Two books on running this time – I’m playing catch-up with reviews as I managed to get a fair few finished while we were on our short break to Iceland (see previous post). I read the Jo Pavey book before we left – as she was in the Olympic 10,000 metres, I wanted to get it read before the Olympics started, and did get it in before the athletics. She’s such a hero of mine, in the Olympics in her 40s! The Murakami was a re-read – I remember it being very inspiring when I read it the first time, back in 2009 (I reviewed it here and said I would definitely re-read it, so that’s nice that I have, seven years later!), and so it was a no-brainer to take and read on the day before I ran my own marathon – and here I am, in the picture, clutching it sitting by a path I was going to run down the next day.
Oh, I promise this will be the last of running for a bit …
Jo Pavey – “This Mum Runs”
(25 July 2016)
I picked this up at the same time as “Your Pace or Mine”, as it was one of those “People who bought that bought this” books that I don’t usually fall for. But she was doing the Rio 10,000m, so it had to be done. It’s a lovely autobiography, which gets off to a good start when she actually has “with Sarah Edworthy” on the title page (I’m a bit sensitive on behalf of ghost-writers now I work with a few of them!) and it was fab thinking she was at her 5th Olympics as I was reading it.

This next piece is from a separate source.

Computed values

NaCl-type NaI was studied in PET-OMATPES (a learned potential that was trained on r²SCAN), at its own relaxed structure and not DFT's, where its volume equals 33.5 Å³ per atom. Experiment gives NaI (Fm-3m) a volume of 33.90 Å³/atom (diffraction).
Within r²SCAN0, monoclinic Co2 Na7 O6 [#15] is found to have a spin moment of Co of 2.84 μB and a spin moment of O of 0.31 μB.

The book opens with an excellent story mid-way through her career which involves her forgetting her club running vest and having to source it in a hurry to wear in a race. That’s something quite a lot of runners have done, and made it feel an intimate and down-to-earth read. I also particularly liked the fact that she said more than once what a privilege it is to be running in road races with the “masses” who are running for clubs and charities – one of the things I like is getting to run in the footsteps of the stars, and it’s lovely that at least a few of them think the same from the other side. She also mentions parkrun (free, 5k organised runs every Saturday morning in parks; I volunteer regularly at our local one) as a good thing to build up to when you start running, in a short section on the subject. Oh, and she thanks all the volunteers throughout athletics at the end of her acknowledgements, too! What a star indeed.
More grim and dark than even her battles through injury are the comments on the effect that others’ doping has had on her career. Written in 2015 after the doping scandals hit, this is the first book I’ve read that really addresses this issue, and it’s heart-breaking to hear of people being given better positions and even medals way after the event as people are re-tested, which is obviously not the same as receiving those positions and medals at the time. She does have hope for the future with this, which I hope is borne out.
Readable, well-written and inspiring. Although she does talk about being a mum and family life, it’s clear that it’s all part of her life, something she’s proud of, but not something she’s twee about.
Haruki Murakami – “What I Talk About When I Talk About Running”
(20 April 2009)
A re-read of this excellent book about long-distance running and writing. It’s personal, self-effacing and honest: he claims to have an unlikeable personality, being most keen on both running and writing alone, but is an engaging companion and fits well into the worlds of marathons and triathlons (I’d completely forgotten that he talks about tris and his struggles with biking and swimming as well). Much more of a memoir than a how-to, but he does get the feel of endurance running across brilliantly, and has the great mantras, “Pain is inevitable, suffering is optional” and “I am a machine”, which can help in tricky situations. A good, worthwhile pre-marathon read.
When I’d finished these two, I was in the middle of reading a novel about an Amish community and had started Edith Wharton’s “The Reef” – watch this space for reviews of those as I try to catch up with myself before the end of the month. Neither of this books filled in any places in challenges, but I’m glad I read them both.